• [SELECTED EXCERPT]:
···
Compare data sets by describing their shapes, centers, spreads, and outliers
Comparing Histograms
Earlier, we learned how to describe the distribution of one variable at a time (shape, center, spread, and the presence or absence of outliers). But what if we would like to compare the distribution of multiple data sets or groups?
To compare distribution across groups, we will need to use technology to create and interpret histograms and dotplots for the quantitative variable. Comparisons will include the center, shape, and spread of the data distributions and the presence or absence of outliers. It is the same criteria when describing one distribution as comparing distributions.
Definitions of shape, center, spread, and the presence of outliers are used to describe the distribution of a quantitative variable. Can you define those terms in your own words?
Shape: The overall pattern (left-skewed, right-skewed, symmetric) and the number of peaks (unimodal, bimodal, multimodal, uniform). Center: A measure that describes where the middle of the distribution is. The center is a number that describes a typical value. For example, one way to think about the center is that it could be the point in the distribution where about half of the observations are below it and half are above it. Spread: A measure of how far apart the data are. In the previous and upcoming lesson, the range is used to measure spread. The range is the difference between the maximum value and the minimum value. Outliers: Unusual observations that are outside the general pattern of the distribution.
Create the histograms of Airbnb rental prices ($) in New York City to answer more questions.
STEP 1: Select the “Several Groups” tab at the top of the page.
STEP 2: Choose the data set “Airbnb Price by Type of Room”.
STEP 3: Under “Choose Type of Plot”, select “Histogram”
···
• [TASK REQUIREMENTS]: According to the lesson on comparing histograms, how is the range calculated?

• [DATA EXTRACT]:
···
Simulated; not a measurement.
{"formula": "NiWO4", "space_group": "P2/c", "property": "relaxed structure and ground state", "method": {"name": "BEEF-vdW", "program": "VASP 6.6.1", "in_general": "The crystal is relaxed with density functional theory in VASP, a plane-wave PAW code, using BEEF-vdW, a nonlocal van der Waals functional that was trained on molecules, solids and surfaces, with spin. DFT starts from a learned potential's guess (PET-MAD or PET-OMat) where that lies near the starting structure, and from the starting structure too where the guess goes far. A few collinear magnetic orders are tried wherever a moment survives, and the relaxation keeps the starting symmetry unless such an order lowers it. All this is at 0 K, for perfectly ordered crystals, without zero-point energy, spin–orbit coupling or a Hubbard U. VASP gives the energies, forces and stresses, and our own optimiser moves the atoms and the cell, with the stress corrected for the finite cutoff."}, "values": {"volume_Å3_per_atom": 11.07, "density_g_per_cm3": 7.66, "formation_energy_eV_per_atom": -1.69, "band_gap_eV": 1.31, "least_direct_gap_eV": 1.4, "magnetic_order": "antiferromagnetic", "net_spin_moment_μB_per_formula_unit": 0.0, "largest_atomic_spin_moment_μB": 1.55}, "structure": {"cell": {"a": 4.645, "b": 5.757, "c": 4.969, "beta": 89.98}, "sites": [["Ni", "2e", 0, 0.157, 0.25], ["W", "2f", 0.5, 0.6793, 0.25], ["O", "4g", 0.2426, 0.1237, 0.5963], ["O", "4g", 0.281, 0.3912, 0.0672]], "relaxed_in": "BEEF-vdW", "starting_structure": "a measured one from the Crystallography Open Database", "before_relaxation": {"space_group": "P2/c", "cell": {"a": 4.599, "b": 5.661, "c": 4.907, "beta": 90.03}, "sites": [["Ni", "2e", 0, 0.1616, 0.25], ["W", "2f", 0.5, 0.6786, 0.25], ["O", "4g", 0.2356, 0.1228, 0.6047], ["O", "4g", 0.2759, 0.3895, 0.0796]]}}, "measured": ["Measured at an unlisted temperature: a = 4.599 Å, b = 5.661 Å, c = 4.907 Å and β = 90.03° (Weitzel, Zeitschrift für Kristallographie 144, 238, 1976; COD 8103678). The relaxed volume is 4.0% larger. In the measured cell, the relaxed fractional coordinates put every atom within 0.07 Å of its measured place."], "notes_on_the_results": {"notes": ["Relaxed NiWO₄: space group P2/c, 12 atoms in the primitive cell, 11.07 Å³ per atom, 7.66 g/cm³", "Neighbours: Ni has 6 O (2 at 2.07, 2 at 2.08 and 2 at 2.11 Å) [NiO₆ octahedron, angles 80 to 99°]. W has 6 O (2 at 1.82, 2 at 1.92 and 2 at 2.15 Å) [WO₆ octahedron, uneven bonds, angles 75 to 103°]. O1 has 1 W at 1.82 Å and 2 Ni at 2.07 and 2.11 Å. O2 has 2 W at 1.92 and 2.15 Å and 1 Ni at 2.08 Å. The shortest Ni–Ni distance is 3.07 Å, W–W 3.23 Å and Ni–W 3.53 Å.", "Formation energy: −1.690 eV per atom, from ferromagnetic fcc Ni (space group Fm-3m), bcc W (space group Im-3m) and O₂ molecules.", "Magnetism: antiferromagnetic, with no net moment. Spins are parallel out to 3.07 Å, and opposed in all of the Ni–Ni pairs at 4.64 Å and in none at 4.67 Å. The spins form alternating (100) layers, 4.6 Å apart. The moments within atomic spheres, whose radii are about 0.4 of each atom's shortest bond and so grow with it, are Ni ±1.55, O1 ±0.07 μB.", "This is the lowest state found from 13 collinear starts. On the structure relaxed from parallel spins, rougher runs with fewer k-points give the states these energies in meV per Ni, by the share of Ni–Ni pairs that are opposed: this order (none at 3.07 Å, all at 4.64 Å and none at 4.67 Å), −23; none at 3.07 Å, all at 4.64 Å and all at 4.67 Å, −14.3; none at 3.07 Å, none at 4.64 Å and all at 4.67 Å, −13.8; half at 3.07 Å, all at 4.64 Å and half at 4.67 Å, −11.4; all at 3.07 Å, all at 4.64 Å and none at 4.67 Å, −9.2; parallel, 0. With the full k-points, and relaxed only where that promised a gain, this state lies 22 meV per Ni below parallel spins. Relaxing this order promised next to no gain, so its structure is the one to which the parallel start relaxed. The list leaves out further states, from −10.1 up.", "Band gap (BEEF-vdW): 1.31 eV, indirect. The least direct gap is 1.40 eV. That is in the zone of the magnetic cell, which is twice as large as the crystal's primitive cell and folds its bands."]}, "run_times": {"this_calculation": ["VASP, BEEF-vdW single point, 10 runs (12 atoms): from 61 s (72 k-points, light settings) to 5.1 min (144 k-points, spin-polarised) on 16 vCPUs, summing to 22 min.", "VASP, BEEF-vdW single point, 11 runs (24 atoms, spin-polarised): from 2.7 min (32 k-points, light settings) to 27 min (36 k-points, light settings) on 32 vCPUs, summing to 78 min.", "The learned potential PET-OMat, finite-difference Hessian to precondition DFT's relaxation (12 atoms): 9 s on 4 vCPUs (Intel Xeon).", "VASP, BEEF-vdW relaxation (12 atoms, 72 k-points, spin-polarised, 5 steps): 6.2 min on 16 vCPUs (Intel Xeon).", "VASP, BEEF-vdW single point with band energies (24 atoms, 72 k-points, bands at 147 k-points, spin-polarised): 29 min on 32 vCPUs (AMD EPYC).", "Together these used 64 vCPU-hours."]}}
···
• [WRITTEN SOLUTION]: The range is the difference between the maximum value and the minimum value.